Poster
in
Workshop: Next Generation of Sequence Modeling Architectures
BAM! Just Like That: Simple and Efficient Parameter Upcycling for Mixture of Experts
Qizhen Zhang · Nikolas Gritsch · Dwaraknath Gnaneshwar · Simon Guo · David Cairuz · Bharat Venkitesh · Jakob Foerster · Phil Blunsom · Sebastian Ruder · Ahmet Üstün · Acyr Locatelli
Training Mixture of Experts (MoEs) from scratch in a large-scale regime is expensive. Previous work addresses this challenge by independently training multiple dense expert models and using them to initialize an MoE. In particular, initializing MoE layers using experts' feed-forward parameters while merging all other parameters. This limits the advantages of the specialized dense models when ``upcycling'' them as MoEs.
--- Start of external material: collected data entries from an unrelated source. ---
Computed values

the InAs/In₀.₃₇₅Al₀.₆₂₅As₀.₁₂₅Sb₀.₈₇₅ heterojunction, (001) orientation, at the in-plane lattice constant of In₀.₈₇₅Al₀.₁₂₅As was studied in HSE06 with spin–orbit coupling, where its electron barrier from the first layer into the second equals 1.32 eV, its hole barrier from the first layer into the second equals -0.442 eV, its computed first layer's gap equals 0.308 eV and its computed second layer's gap equals 1.18 eV. Within r2SCAN+rVV10, Pm-3m FeCo(110) on C2/m Y₂Si₂O₇(110) (remark: this method failed a lab check: work of separation) is found to have a work of separation of 1.13 J/m². Within r2SCAN+rVV10, Fm-3m Cu(100) on Fm-3m CaO(100) (remark: this method failed a lab check: work of separation) is found to have a work of separation of 0.797 J/m². Within r2SCAN+rVV10 with HSE06 band edges, F-43m BN(110) grown on I4/mmm Bi₂O₂Se(112) is found to have a valence offset (film less substrate) of -1.96 eV and a conduction offset (film less substrate) of 2.88 eV. Within r2SCAN+rVV10 with HSE06 band edges, a BiOI/MoO₃ van der Waals heterostructure (remark: unreliable, as it has next to no gap; this method failed a lab check: barrier for holes) is found to have a hole barrier from the lower sheet into the upper of -2.28 eV. Within r2SCAN+rVV10, Fm-3m Pt(111) on P6₃/mmc Ti₃Al(0001), fit 2 is found to have a work of separation of 5.94 J/m², a shortest distance across of 2.40 Å and a contact potential of 1.52 eV. amorphous Al0.8Hf0.2O1.6 on 4H-SiC was studied in dielectric-dependent PBE0 (remark: a learned potential made the glass), where its computed insulator gap equals 7.08 eV. P63/mmc Al5C3N(0001) on P-4m2 AlInP2(112) [zincblende (110)] was studied in r2SCAN+rVV10 with HSE06 band edges, where its valence offset (film less substrate) equals 0.306 eV and its conduction offset (film less substrate) equals 0.420 eV. Within HSE06 with spin–orbit coupling, the In₀.₃₁₂₅Ga₀.₆₈₇₅As₀.₁₂₅Sb₀.₈₇₅/AlAs₁₋ₓSbₓ (x = 0.75) heterojunction, (001) orientation, at the in-plane lattice constant of GaSb is found to have an electron barrier from the first layer into the second of 0.519 eV, a hole barrier from the first layer into the second of 0.528 eV, a computed first layer's gap of 0.333 eV and a computed second layer's gap of 1.38 eV. Within r2SCAN+rVV10, R-3m Bi₂Te₂S(0001) on P4₂/nmc HfO₂(101) is found to have a work of separation of 0.321 J/m², a shortest distance across of 3.23 Å and an interface dipole of -0.210 eV. TiTaWGeC₂ (P6₃mc, hexagonal) was studied in r2SCAN, where its density equals 11.28 g/cm³, its energy above competing phases equals 114 meV/atom, its cohesive energy equals 7.11 eV/atom and its states at Fermi level equals 0.54 per eV per atom. Within r2SCAN, ZrCoSi (zirconium cobalt silicide) (Pnma, orthorhombic) (remark: the magnetic order is undecided) is found to have a largest atomic moment of 0.84 μB, a magnetisation of 0.21 T, a size of the spin polarisation at Fermi level of 15 % and a lead of parallel spins over the best other order of 1 meV per magnetic atom. When Ir on Ge is measured, the Schottky barrier for electrons is 0.42 eV (300 K, n-type). the interface between Ir and Ge(110) was studied in r2SCAN with HSE06 band edges (remark: this method failed a lab check: a barrier's change between two nitrides or other such compounds on Si or Ge), where its electron barrier equals 0.446 eV and its hole barrier equals 0.207 eV. Hg0.6875Cd0.3125Te/Hg0.3125Zn0.5625Cd0.125Te on CdTe(001) was studied in HSE06 with spin–orbit coupling, where its electron barrier from the first layer into the second equals 0.596 eV, its hole barrier from the first layer into the second equals 0.0657 eV, its computed first layer's gap equals 0.105 eV and its computed second layer's gap equals 0.767 eV. Within r2SCAN+rVV10, Pnma CaZrO₃(100) on Pm-3m PbTiO₃(110), fit 2 is found to have a work of separation of 2.76 J/m², a shortest distance across of 1.91 Å and an interface dipole of 0.388 eV. Within r2SCAN+rVV10, Fm-3m KF(100) on I-42d ZnCN₂(110) is found to have a work of separation of 0.328 J/m², a shortest distance across of 1.97 Å and an interface dipole of -0.893 eV. Fm-3m BaF2(111) on R-3m RbSmSe2(0001) was studied in r2SCAN+rVV10, where its work of separation equals 0.246 J/m², its shortest distance across equals 2.93 Å and its interface dipole equals 0.970 eV. Within r2SCAN+rVV10 with HSE06 band edges, Fm-3m LiF(100) grown on Fm-3m SrSe(100) is found to have a valence offset (film less substrate) of -5.04 eV and a conduction offset (film less substrate) of 3.87 eV. P6₃/mmc BN(0001) on P-6m2 GaSe(0001), fit 2 was studied in r2SCAN+rVV10, where its work of separation equals 0.290 J/m², its shortest distance across equals 3.44 Å and its interface dipole equals -0.217 eV. Fm-3m Al(111) on Pmc2₁ AlGaN₂(110) [wurtzite (10-10)], fit 2 was studied in r2SCAN+rVV10, where its shortest distance across equals 1.92 Å and its interface dipole equals 0.0646 eV. the TiS₂/MoS₂ monolayer junction was studied in r2SCAN+rVV10 with HSE06 band edges (remark: this method failed a lab check: a barrier's change between two contacts, against spectra), where its electron barrier equals 1.59 eV and its hole barrier equals 0.487 eV. Fm-3m ScSb(100) on Fm-3m SrS(100), fit 2 was studied in r2SCAN+rVV10 (remark: this method failed a lab check: work of separation), where its work of separation equals 0.432 J/m². a film of Pt₃Pd on a-ZrO₂ was studied in r2SCAN with HSE06 band edges (remark: a learned potential made the glass; doubtful), where its hole barrier equals 2.81 eV. Within HSE06 with spin–orbit coupling, the In₀.₃₁₂₅Ga₀.₆₈₇₅As₀.₅₆₂₅P₀.₄₃₇₅/InₓGa₁₋ₓAs (x = 0.125) heterojunction, (001) orientation, at the in-plane lattice constant of In₀.₁₂₅Al₀.₈₇₅As is found to have an electron barrier from the first layer into the second of -0.124 eV, a hole barrier from the first layer into the second of -0.163 eV, a computed first layer's gap of 1.31 eV and a computed second layer's gap of 1.02 eV.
Calculated properties

r-BN (space group R3m), -1% uniaxial strain along [11-20]; GFN1-xTB (tight binding); strain energy per atom 2.264 meV per atom; uniaxial stress (tension positive) -7.865 GPa
ordered Mg0.5Cd0.25Zn0.25Te (space group Pmm2), shear strain of +3.38% between the [010] and [100] directions; DFT-r2SCAN; strain energy per atom 1.108 meV per atom; shear stress component 0.321 GPa
zincblende gallium arsenide, +1% biaxial strain parallel to (110); GFN1-xTB (tight binding); strain energy per atom 1.666 meV per atom; average of the two in-plane principal stresses (tension taken as positive) 1.093 GPa
LaCuSnS3 (space group P21/m), +2% (001) biaxial strain, out-of-plane dimension fixed; CHGNet 0.3.0 (machine-learned potential); strain energy per atom 3.608 meV per atom; average of the two in-plane principal stresses (tension taken as positive) 1.126 GPa
Si4GeSn3 (space group R3m), -2% biaxial strain in the (0001) plane; PET-OMAD-S (machine-learned potential); strain energy per atom 6.631 meV per atom; average of the two in-plane principal stresses (tension taken as positive) -2.159 GPa
MnNi5 (space group Cmmm), shear strain of +1.12% between the [100] and [010] directions; MACE-MPA-0 (machine-learned potential); strain energy per atom 0.536 meV per atom; shear stress component 1.362 GPa
Ba2LaNbO6 (space group I4/m), ε = +1.6% along [100], all other strain components zero; PET-OMAD-S (machine-learned potential); strain energy per atom 1.694 meV per atom; uniaxial stress (tension positive) 2.128 GPa
Mg6SO3Se2 (space group P1), +2% biaxial strain parallel to (100); SevenNet-0 (machine-learned potential); strain energy per atom 5.497 meV per atom; average of the two in-plane principal stresses (tension taken as positive) 2.402 GPa
NaLiAg2HfS4 (space group P-42m), +2% (001) biaxial strain, out-of-plane dimension fixed; PET-OMat-S (machine-learned potential); strain energy per atom 4.480 meV per atom; average of the two in-plane principal stresses (tension taken as positive) 1.370 GPa
Al2S3 (space group C2/m), -2% biaxial strain in the (001) plane; rVV10; strain energy per atom 7.120 meV per atom; average of the two in-plane principal stresses (tension taken as positive) -2.590 GPa
LiTlCl2 (space group Cmcm), -3% biaxial strain in the (010) plane; DFT-PBEsol; strain energy per atom 3.854 meV per atom; average of the two in-plane principal stresses (tension taken as positive) -0.858 GPa
digallium pentatelluride (space group I4/m), shear strain of +2.4% between the [001] and [110] directions; DFT (LDA); strain energy per atom 1.005 meV per atom; shear stress component 0.450 GPa
Zn2HfO4 (space group C2/m), +1% (010) biaxial strain, out-of-plane dimension fixed; DFT-PBEsol; strain energy per atom 2.431 meV per atom; average of the two in-plane principal stresses (tension taken as positive) 3.052 GPa
PoCl (space group C2/m), +2.25% (001) biaxial strain, out-of-plane dimension fixed; DFT (LDA) (remark: doubtful: it relaxed to a cell whose proportions differ from the given one's by over 8%); strain energy per atom 6.769 meV per atom; average of the two in-plane principal stresses (tension taken as positive) 1.571 GPa
wurtzite zinc sulfide (space group P63mc), -1.6% uniaxial deformation along [11-20]; Stillinger-Weber (force field); strain energy per atom 1.175 meV per atom; uniaxial stress (tension positive) -1.220 GPa
Cd3Zn4Se7 (space group R3m), +2% biaxial strain parallel to (0001); MACE-MPA-0+D3(BJ) (machine-learned potential); strain energy per atom 5.849 meV per atom; average of the two in-plane principal stresses (tension taken as positive) 1.807 GPa
Ga3BP4 (space group R3m), ε = +2% along [0001], all other strain components zero; DFT-PBEsol; strain energy per atom 4.789 meV per atom; uniaxial stress (tension positive) 4.218 GPa
Mg2In2O5 (space group R3m), +3% uniaxial deformation along [0001]; PET-MAD-S 1.6 (machine-learned potential); strain energy per atom 6.287 meV per atom; uniaxial stress (tension positive) 5.225 GPa
hafnon (hafnium silicate), shear strain of +3% between the [110] and [001] directions; DFT-PBEsol; strain energy per atom 3.351 meV per atom; shear stress component 3.369 GPa
InBPSb (space group R3m), -1% uniaxial strain along [0001]; vdW-DF3-opt1; strain energy per atom 1.172 meV per atom; uniaxial stress (tension positive) -1.666 GPa
In3Ga4P6As (space group R3m), +1.5% biaxial strain parallel to (0001); DFT-r2SCAN; strain energy per atom 5.123 meV per atom; average of the two in-plane principal stresses (tension taken as positive) 2.328 GPa
KZn2BO3Cl2 (space group R32), -0.75% biaxial strain parallel to (0001); SevenNet-l3i5 (machine-learned potential); strain energy per atom 0.724 meV per atom; average of the two in-plane principal stresses (tension taken as positive) -0.713 GPa
ordered CuSn0.5Si0.5O3 (space group Pmm2), shear strain of +1.5% between the [100] and [010] directions; PET-OMat-S (machine-learned potential) (remark: not the ground state); strain energy per atom 0.209 meV per atom; shear stress component 0.316 GPa
Nb4Mn (space group I4/m), +3% (001) biaxial strain, out-of-plane dimension fixed; PET-MAD-S 1.6 (machine-learned potential); strain energy per atom 32.20 meV per atom; average of the two in-plane principal stresses (tension taken as positive) 9.774 GPa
First-principles data

Within HSE06 hybrid DFT, manganese at the copper position in AgAl6Cu (Fm-3m, no. 225) (1 in 4) (remark: doubtful) is found to have a spin polarization around the Fermi energy of -0.29 %. Within HISS, Sn substituting for Hf in HfTa2N (P4/nmm) (1 in 8) is found to have a DOS within ~0.4 eV of EF of 0.460 states/eV per atom. Tantalum at the niobium position (site 1 of 2) in C4HfNb3 (Cmmm, no. 65) (1 in 12) was studied in r2SCAN+D3(BJ), where its DOS within ~0.4 eV of EF equals 0.313 states/eV per atom. Within HSE06 hybrid DFT, silver at the magnesium position in Au2BaCaMg (I-4m2, no. 119) (1 in 5) is found to have a substitution energy E_sub of -0.05 eV. Within r2SCAN+SOC, Ga3NPSb (Cm, no. 8) is found to have a DOS within ~0.2 eV of EF of 0.091 states/eV per atom. Within MS-PBEl, the (110) surface of Ag4Zn2Ga5 (C2/m) (8.7 Å film) is found to have a vacuum work function of 4.10 eV. the half-Heusler PtSbYb(110) surface (11.5 Å film) was studied in PET-OMat-S (machine-learned potential), where its surface energy σ equals 1.09 J m-2. the CuOSSc(100) surface (P4/nmm, no. 129) (7.2 Å film) was studied in r2SCAN meta-GGA (remark: doubtful: the cells may differ in a second way, such as a distortion that only some of them made, so their differences needn't come from the stated change), where its electron affinity (EA) equals 2.31 eV. Within HSE06+D3(BJ), selenium at the sulfur position (site 4 of 4) in PbS2Zn (P3m1, no. 156) (1 in 16) (remark: doubtful: it includes the strain energy of another functional's geometry) is found to have a substitution energy E_sub of 0.01 eV. Gallium at the indium position in HfInMg2 (P4/mmm, no. 123) (1 in 8) was studied in HSE06 hybrid DFT, where its substitution energy E_sub equals -0.16 eV. Gallium at the nickel position in Co2NiPd (P-6m2, no. 187) (25% Ga) was studied in DFT (PBEsol), where its DOS within ~0.4 eV of EF equals 1.067 states/eV per atom, its spin polarization around the Fermi energy equals -60.81 %, its net spin magnetic moment per cell equals 16.77 μ_B and its maximum spin magnetic moment on a single atom equals 1.842 μ_B. Manganese at the copper position in Al2CuNiPt2Ti2 (P-4m2, no. 115) (1 in 4) was studied in HSE06 hybrid DFT, where its substitution energy E_sub equals 0.98 eV. A neutral hafnium vacancy in CHf2Sb (P63/mmc, no. 194) (32-atom cell) was studied in MS0, where its DOS within ~0.4 eV of EF equals 0.427 states/eV per atom. A neutral vanadium antisite on the silver site in Ag2FeO8RbV2 (P-3, no. 147) (42-atom cell) was studied in HSE06 hybrid DFT (remark: not the ground state; doubtful), where its computed largest energy gap near the Fermi level equals 1.186 eV. the hexagonal gadolinium oxysulphide(10-11) surface (11.8 Å film) was studied in HISS, where its computed bandgap energy equals 1.25 eV. In experiments on bulk Gd2O2S (P-3m1), the optical gap is 4.6 eV (roughly, at an unstated temperature). Within r2SCAN meta-GGA, the Fe7Ir(100) surface (I4/mmm, no. 139) (6.0 Å film) is found to have a surface energy σ of 2.54 J m-2. the MoNb(110) surface (Fd-3m, no. 227) (9.0 Å film) was studied in r2SCAN meta-GGA, where its surface energy σ equals 2.64 J m-2. Within DFT (PBEsol), chromium at the zinc position in zinc metagermanate ilmenite (1 in 8) (remark: doubtful: the moment doesn't fit the electron count, so bands are partly filled on this k-mesh) is found to have a net spin magnetic moment per cell of 3.482 μ_B and a maximum spin magnetic moment on a single atom of 2.894 μ_B. Within DFT (PBEsol), silver at the copper position (12-fold site) in Al6Cu7 (R-3m, no. 166) (1 in 28) (remark: doubtful) is found to have a DOS within ~0.4 eV of EF of 0.302 states/eV per atom. Within HSE06 hybrid DFT, K2LaO6At (Fm-3m) (remark: doubtful: the result may have an error that comes from the set-up or the analysis) is found to have a computed largest energy gap near the Fermi level of 4.245 eV. A neutral palladium antisite on the scandium site (next to 8 Pd and 6 Sc) in IrPd3Sc4 (P4/mmm, no. 123) (32-atom cell) was studied in HISS, where its DOS within ~0.4 eV of EF equals 0.402 states/eV per atom. Within r2SCAN+rVV10, CaIrP (P213, no. 198) is found to have a DOS within ~0.4 eV of EF of 0.227 states/eV per atom. the PdPt4Ru(110) surface (P4/mmm, no. 123) (5.8 Å film) was studied in optB88-vdW, where its vacuum work function equals 5.69 eV. Within DFT (PBEsol), the full-Heusler Ru2SiTi(110) surface (10.5 Å film) is found to have a surface energy σ of 2.77 J m-2. A neutral argon interstitial defect in La3Ru2 (R-3c, no. 167) (30-atom cell, La-rich) was studied in r2SCAN+SOC (remark: doubtful: it includes the strain energy of another functional's geometry), where its formation enthalpy equals 1.98 eV. Tungsten at the silicon position in Hf5Si3 (P63/mcm, no. 193) (1 in 12) was studied in HSEsol, where its DOS within ~0.4 eV of EF equals 0.413 states/eV per atom. Within rSCAN, the (11-20) surface of B2PSb (R3m) (10.4 Å film) (remark: doubtful: it includes the strain energy of another functional's geometry) is found to have a surface energy σ of 1.16 J m-2. Within r2SCAN+D3(BJ)+SOC, scandium at the gold position in auricupride (AuCu3) (1 in 8) is found to have a DOS within ~0.4 eV of EF of 0.294 states/eV per atom. Cs2AgAuBr3Cl3 (Fmm2) was studied in r2SCAN meta-GGA, where its average distance between each Br atom and its closest neighbour equals 2.503 angstrom. Gallium at the silicon position (site 3 of 5) in CGe2Si5 (P3m1, no. 156) (20% Ga) was studied in HSEsol, where its DOS within ~0.4 eV of EF equals 0.119 states/eV per atom. Within PET-OMat-S+D3(BJ) (machine-learned potential), the In2SeSn(110) surface (I-42d, no. 122) (4.5 Å film) is found to have a surface energy σ of 0.39 J m-2. The (11-20) surface of NiAs-type AlP (P63/mmc) (8.9 Å film) was studied in HSE06 hybrid DFT, where its DOS within ~0.4 eV of EF equals 0.147 states/eV per atom.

Simulation summary

Formula & Space group & Functional & Result \\
\hline
ScCo$_{2}$Si$_{2}$ & I4/mmm & r²SCAN & electric field gradient (EFG) V$_{zz}$ at scandium nuclei -0.98 ×10²¹ V/m²; Sc quadrupolar asymmetry parameter η$_{Q}$ 0.00; magnitude of the Sc quadrupole coupling constant 5.21 MHz; highest nuclear quadrupole resonance frequency of scandium 1.12 MHz; electric field gradient (EFG) V$_{zz}$ at cobalt nuclei -1.65 ×10²¹ V/m²; Co quadrupolar asymmetry parameter η$_{Q}$ 0.00 \\
NaBa$_{4}$Sb$_{3}$O$_{12}$ & Im$\bar{3}$m & r²SCAN & electric field gradient (EFG) V$_{zz}$ at sodium nuclei 0.00 ×10²¹ V/m²; electric field gradient (EFG) V$_{zz}$ at barium nuclei -0.80 ×10²¹ V/m²; Ba quadrupolar asymmetry parameter η$_{Q}$ 0.00; magnitude of the Ba quadrupole coupling constant 4.55 MHz; highest nuclear quadrupole resonance frequency of barium 2.28 MHz; electric field gradient (EFG) V$_{zz}$ at antimony nuclei -33.0 ×10²¹ V/m² \\
La6Bi3Te2Se & C2/m & r²SCAN+rVV10 & electric field gradient (EFG) V$_{zz}$ at tellurium nuclei -2.86 ×10²¹ V/m²; Te quadrupolar asymmetry parameter η$_{Q}$ 0.38; electric field gradient (EFG) V$_{zz}$ at selenium nuclei 1.75 ×10²¹ V/m²; Se quadrupolar asymmetry parameter η$_{Q}$ 0.93 \\
KMnMo$_{2}$O$_{8}$ & P$\bar{1}$ & r²SCAN+U & electric field gradient (EFG) V$_{zz}$ at potassium nuclei -2.27 ×10²¹ V/m²; K quadrupolar asymmetry parameter η$_{Q}$ 0.33; magnitude of the K quadrupole coupling constant 3.31 MHz; highest nuclear quadrupole resonance frequency of potassium 1.68 MHz; electric field gradient (EFG) V$_{zz}$ at manganese nuclei -2.62 ×10²¹ V/m²; Mn quadrupolar asymmetry parameter η$_{Q}$ 0.10 \\
Na2BeSiS4 & I-4 & r²SCAN & electric field gradient (EFG) V$_{zz}$ at sulfur nuclei 11.3 ×10²¹ V/m²; S quadrupolar asymmetry parameter η$_{Q}$ 0.25; magnitude of the S quadrupole coupling constant 19.0 MHz; highest nuclear quadrupole resonance frequency of sulfur 9.59 MHz \\
MgZn3(CO3)4 & R-3 & r²SCAN & electric field gradient (EFG) V$_{zz}$ at magnesium nuclei -0.50 ×10²¹ V/m²; Mg quadrupolar asymmetry parameter η$_{Q}$ 0.00; magnitude of the Mg quadrupole coupling constant 2.39 MHz; highest nuclear quadrupole resonance frequency of magnesium 0.717 MHz \\
MgAu$_{12}$Al$_{6}$ & R$\bar{3}$ & r²SCAN & electric field gradient (EFG) V$_{zz}$ at magnesium nuclei 2.13 ×10²¹ V/m²; Mg quadrupolar asymmetry parameter η$_{Q}$ 0.00; magnitude of the Mg quadrupole coupling constant 10.3 MHz; highest nuclear quadrupole resonance frequency of magnesium 3.08 MHz; electric field gradient (EFG) V$_{zz}$ at aluminum nuclei 2.42 ×10²¹ V/m²; Al quadrupolar asymmetry parameter η$_{Q}$ 0.99 \\
LiScSi$_{2}$O$_{6}$ pyroxene & C2/c & r²SCAN & electric field gradient (EFG) V$_{zz}$ at lithium nuclei -0.168 ×10²¹ V/m²; Li quadrupolar asymmetry parameter η$_{Q}$ 0.17; magnitude of the Li quadrupole coupling constant 0.162 MHz; highest nuclear quadrupole resonance frequency of lithium 0.081 MHz; electric field gradient (EFG) V$_{zz}$ at scandium nuclei -1.25 ×10²¹ V/m²; Sc quadrupolar asymmetry parameter η$_{Q}$ 0.73 \\
YSc$_{2}$CBi & P4/mmm & r²SCAN & electric field gradient (EFG) V$_{zz}$ at carbon nuclei 0.19 ×10²¹ V/m²; C quadrupolar asymmetry parameter η$_{Q}$ 0.00; electric field gradient (EFG) V$_{zz}$ at bismuth nuclei 22.3 ×10²¹ V/m²; Bi quadrupolar asymmetry parameter η$_{Q}$ 0.00; magnitude of the Bi quadrupole coupling constant 228 MHz; highest nuclear quadrupole resonance frequency of bismuth 38.0 MHz \\
Sc4SnN2S & P-6m2 & r²SCAN & electric field gradient (EFG) V$_{zz}$ at sulfur nuclei 3.41 ×10²¹ V/m²; S quadrupolar asymmetry parameter η$_{Q}$ 0.00; magnitude of the S quadrupole coupling constant 5.71 MHz; highest nuclear quadrupole resonance frequency of sulfur 2.86 MHz \\
LiTl$_{2}$ZnCl$_{5}$ & Cmc2$_{1}$ & r²SCAN+rVV10 & electric field gradient (EFG) V$_{zz}$ at lithium nuclei 0.059 ×10²¹ V/m²; Li quadrupolar asymmetry parameter η$_{Q}$ 0.45; magnitude of the Li quadrupole coupling constant 0.057 MHz; highest nuclear quadrupole resonance frequency of lithium 0.030 MHz; electric field gradient (EFG) V$_{zz}$ at zinc nuclei -2.32 ×10²¹ V/m²; Zn quadrupolar asymmetry parameter η$_{Q}$ 0.39 \\
TlMnH2Cl8 & C2/m & r²SCAN+U+rVV10 & electric field gradient (EFG) V$_{zz}$ at hydrogen nuclei 1.34 ×10²¹ V/m²; H quadrupolar asymmetry parameter η$_{Q}$ 0.11; magnitude of the H quadrupole coupling constant 0.093 MHz; highest nuclear quadrupole resonance frequency of hydrogen 0.072 MHz \\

We propose BAM (Branch-Attend-Mix), a simple yet effective improvement to MoE training. BAM makes full use of specialized dense models by not only using their feed-forward network (FFN) to initialize the MoE layers but also leveraging experts’ attention weights fully by initializing them as Mixture of Attention (MoA) layers. Our experiments using seed models ranging from 590 million to 2 billion parameters show that our approach outperforms state-of-the-art approaches under the same data and compute budget in both perplexity and downstream tasks evaluations.